[OpenAFS] Re: accessing R/O volume becomes slow

Andrew Deason adeason@sinenomine.net
Wed, 26 Nov 2014 14:15:10 -0600


On Wed, 26 Nov 2014 10:51:00 +0100
Hans-Werner Paulsen <hans@MPA-Garching.MPG.DE> wrote:

> this is on Linux 3.14.8 x86_64, and OpenAFS 1.6.9. The machine is 
> running normally for several months, and then accessing a specific R/O 
> volume (e.g. ls -lR <large_volume>) becomes slow.

Do you mean it's slow when you hit the net, or even when you expect
everything to be cached? (That is, if you run ls -lR twice in a row,
does it still remain slow?)

I also echo Ben's suggestion to try other volumes on the same server.
Try to isolate if it's stuff on the server that's causing the problem,
or the specific partition, or just that one volume. Or maybe it could be
a specific dir somewhere in the volume.

> Checking the machine I see more than 5 million of afs_inode_cache slab 
> entries. Is this normal? Any hint how to proceed?

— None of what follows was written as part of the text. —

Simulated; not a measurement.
{"material": "α-FeSi₂ on diamond(110)", "family": "contacts to diamond", "design": {"semiconductor": "diamond", "face": "(110)", "contact": "alpha-FeSi2", "termination": null}, "name": "α-FeSi₂ on diamond(110)", "semiconductor": "diamond", "semiconductor_face": "(110)", "contact": "alpha-FeSi2", "contact_structure": "tetragonal", "contact_space_group": "P4/mmm", "spin": "none, so any magnetic order is left out", "terminating_element": null, "segregated_element": null, "method": "Periodic cells of alternating semiconductor and contact, each with two interfaces and its own orientation of the contact, which takes the strain. The learned potential PET-MAD chose each cell's endings and arrangement. Our DFT code then relaxed all but the semiconductor's middle in r²SCAN (PAW, 480 eV). A barrier joins r²SCAN's Fermi level to the bulk's HSE06 band edges through the electrostatic potential in that middle, with spin–orbit coupling in the valence edge. It and the interface energy are means of the cell's two interfaces. The interface energy is against the bulk semiconductor and the strained contact, whose strain energy is the learned potential's, at the chemical potentials given, which are in the middle of any range that is left free, and against the pure element for any added atoms. That with no reservoir has each cell at the potentials that favour it least, of those that the two crystals allow. A relaxation has settled once its forces are under 0.12 eV/Å and the next step promises under 0.03 eV, or once they are under 0.35 eV/Å and two steps have gained under 0.03 eV.",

That's not unusual if you are accessing a lot of files (say, about 5
million recently accessed). But having a lot of vcaches in memory can
cause certain operations to be slow; there was a fix just added in
1.6.10 to improve speed for a background cleanup process with lots of
files (well, and PAGs): 94f1d4.

Other information that could be gathered: fstrace data (but if data is
going by too quickly, it can be hard to get useful data out of this), or
'strace' syscall timing information (to see what syscalls are slow), or
a network dump, if you are hitting the net in the cases you're talking
about; that could help show if it's the client or server that's being
slow (when comparing a 'success' run vs a 'slow' run).

Traces like that are hard to look at when you have a ton of data to sort
through, but it's still feasible to compare timings from a 'slow' run to
a 'fast' run to try to see if the speed difference is coming from a
particular place.

-- 
Andrew Deason
adeason@sinenomine.net